Nessie, is that you?

An amateur photographer visiting the famous Loch Ness in the Scottish Highlands says he saw the mysterious creature and captured the incident on camera. David Elder, 50, was focusing on a swan at Fort Augustus on the south-west end of the loch when he spotted something unusual, The Mirror reports.

“Out of the corner of my right eye I caught site of a black area of water about 15 feet long which developed into a kind of bow wave,” Elder told The Mirror. “"I'm convinced this was caused by a solid black object under the water.
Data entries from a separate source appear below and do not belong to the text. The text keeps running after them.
SiH4 adsorbed on a free monolayer of MoS2, with one top S in 16 missing, coverage 0.72 per nm², intact; r²SCAN+rVV10; minimum nonbonded Si(ads)···S(surf) distance 3.45 angstrom; largest Si-H bond length change upon adsorption 0.002 angstrom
First-principles data

vanadium molybdenum nitride (V3MoN4) [Fmm2, orthorhombic], (102) surface plane / r²SCAN / surface energy γ: 3.2 J/m2
Zn4GeTe5 [P3m1, trigonal], temperature: 300 / r2SCAN+rVV10 / phonon thermal conductivity along the c axis at 300 K from r2SCAN Boltzmann transport calculations: 2.52 W m⁻¹ K⁻¹
lithium hydrogen sulfide (LiSH) [P4/nmm, tetragonal] / HSE / theoretical bandgap: 3.9 eV
Ni-Cu-Al compound NiCuAl4 [P4/mmm, tetragonal] / r²SCAN / V/N: 15 Å³/atom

First-principles data

Cd3Hg3S2Se4 (P1)
functional: optB88-vdW
mixing enthalpy with respect to Cc Cd3SSe2 and Cc Hg3SSe2: 2.957 meV/atom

* 3C-silicon carbide, Ni$_\text{Si}$ defect, charge -1, 3 unpaired electrons, no free-carrier scattering: PBEsol (partly with r2SCAN force constants) + T-matrix and Boltzmann transport (remark: the same calculation in r2SCAN missed its lab check on dopants that give free carriers; the defect's scattering is probably a little low; leaves out scattering by the defect's spin or reorientation; may not be converged in the phonon mesh; from a small supercell, whose images affect the defect strongly) critical defect concentration for a 10% drop in κ$_{L}$ at room temperature 3.9e+18 cm^-3, critical defect concentration for a 50% drop in κ$_{L}$ at room temperature 8.8e+19 cm^-3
Simulation summary

compound & symmetry & case & functional & remark & result \\
\hline
monoclinic Ir$_2$PtPdSi$_4$ & Pm & In replacing Si (site 4 of 4), 25% In & DFT-PBEsol & - & lattice constant a 5.600 Å; lattice constant b 3.465 Å; lattice constant c 6.409 Å; mean distance from the doped site to its 8 nearest neighbours 2.724 Å; change in volume per atom 8.001 % \\
tetragonal In$_2$PAs & P$\bar{4}$m2 & S replacing As, 1 in 8 & DFT-PBE & - & lattice constant a 4.297 Å; lattice constant c 6.093 Å; mean distance from the doped site to its 4 nearest neighbours 2.682 Å; change in volume per atom 0.439 % \\
orthorhombic Ni$_2$InSb & Pmn2$_1$ & (100) slab, 7.6 Å film & RPBE & - & density of states within about 0.2 eV of the Fermi level 0.626 states/eV per atom \\
orthorhombic SrCu$_2$O$_3$ & Pmmn & (100) slab, 6.0 Å film & r2SCAN+D4 & doubtful & density of states within about 0.2 eV of the Fermi level 0.584 states/eV per atom \\
body-centered cubic Mo & - & (111) slab, 7.2 Å film & DFT-PBEsol & - & density of states within about 0.2 eV of the Fermi level 0.942 states/eV per atom \\
D022 TiAl$_3$ & - & (100) slab, 7.6 Å film & RPBE & - & work function 4.27 eV \\
trigonal SiGe & P3m1 & Ga replacing Si (site 2 of 4), 1 in 16 & DFT-PBE & - & lattice constant a 3.954 Å; lattice constant c 13.00 Å; mean distance from the doped site to its 4 nearest neighbours 2.436 Å; change in volume per atom 0.568 % \\
monoclinic Zn$_2$GeSiN$_4$ & Pc & - & DFT-PBEsol & - & calculated widest gap near the Fermi level 2.679 eV; calculated gap between filled and empty levels 2.679 eV \\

First-principles data

When K3MgCuBiO6 (C2) is calculated with HSE, the average nearest-neighbor distance at the 6-coordinate Cu site is 2.197 Å.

According to r2SCAN meta-GGA, ordered Cd$_{0.75}$Zn$_{0.25}$Te [R3m, no. 160] has a harmonic mean of the directional hole effective masses of 0.221 m₀.
At the DFT (PBEsol) level, Al$_2$Cu$_2$O$_3$S [Cm, no. 8] shows a lowest Γ-point phonon frequency excluding acoustic modes (imaginary reported as negative) of 82.42 cm^-1.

- amorphous InGaZnO4 generated with a cooling rate of 270 K/ps, H atom (neighbours Zn at 1.69 Å (which has 4 O), In at 1.94 Å (5 O); nearest O at 2.39 and 2.48 Å) at an O vacancy holding one H (charge 0; as H on metal; the missing O was bonded to 1 In, 1 Ga and 1 Zn; nearest metals Zn at 1.7 Å, In at 2.1 Å, Ga at 2.5 Å, Zn at 3.2 Å and Zn at 3.5 Å): LAK on r²SCAN geometries (remark: a learned potential made the glass; this form is never the stable one in HSE06) atomic s spin population ρ_s in the PAW sphere 0.002 electrons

The water was very still at the time and there were no ripples coming off the wave and no other activity on the water.”

Elder, from a town outside of Glasgow, Scotland, said the sighting looked like a ripple coming off a wave. “It looks like the sort of wave perhaps created by a windsurfing board but there was nobody on the Loch at the time, no boats, nothing,” he said.

While no scientific proof of Nessie’s existence has been found and many dismiss Elder’s claims – some experts say the size of Loch Ness which spans 23 miles and is up to 750 feet deep could be large enough to house large reptiles, the Daily Star reports.

Modern sightings of Nessie the Loch Ness Monster began in the 1930s when a London man, George Spicer, said he and his wife spotted a dragon-like creature on Loch Ness while on a motorboat. In 1934, a Robert Kenneth Wilson, a London gynecologist snapped an infamous photo of the creature that was later revealed as a hoax.

The last sighting took place In 2011. Local shop owner, Jan Hargreaves and her husband Simon, said they caught a glimpse of Nessie while looking out onto the loch. "We stand here all the time and look out and see boats and kayaks but it didn't look like anything we have seen here before," Hargreaves said describing a reptile with a long neck and black in appearance. “It was around for a good four to five minutes. It was just so strange."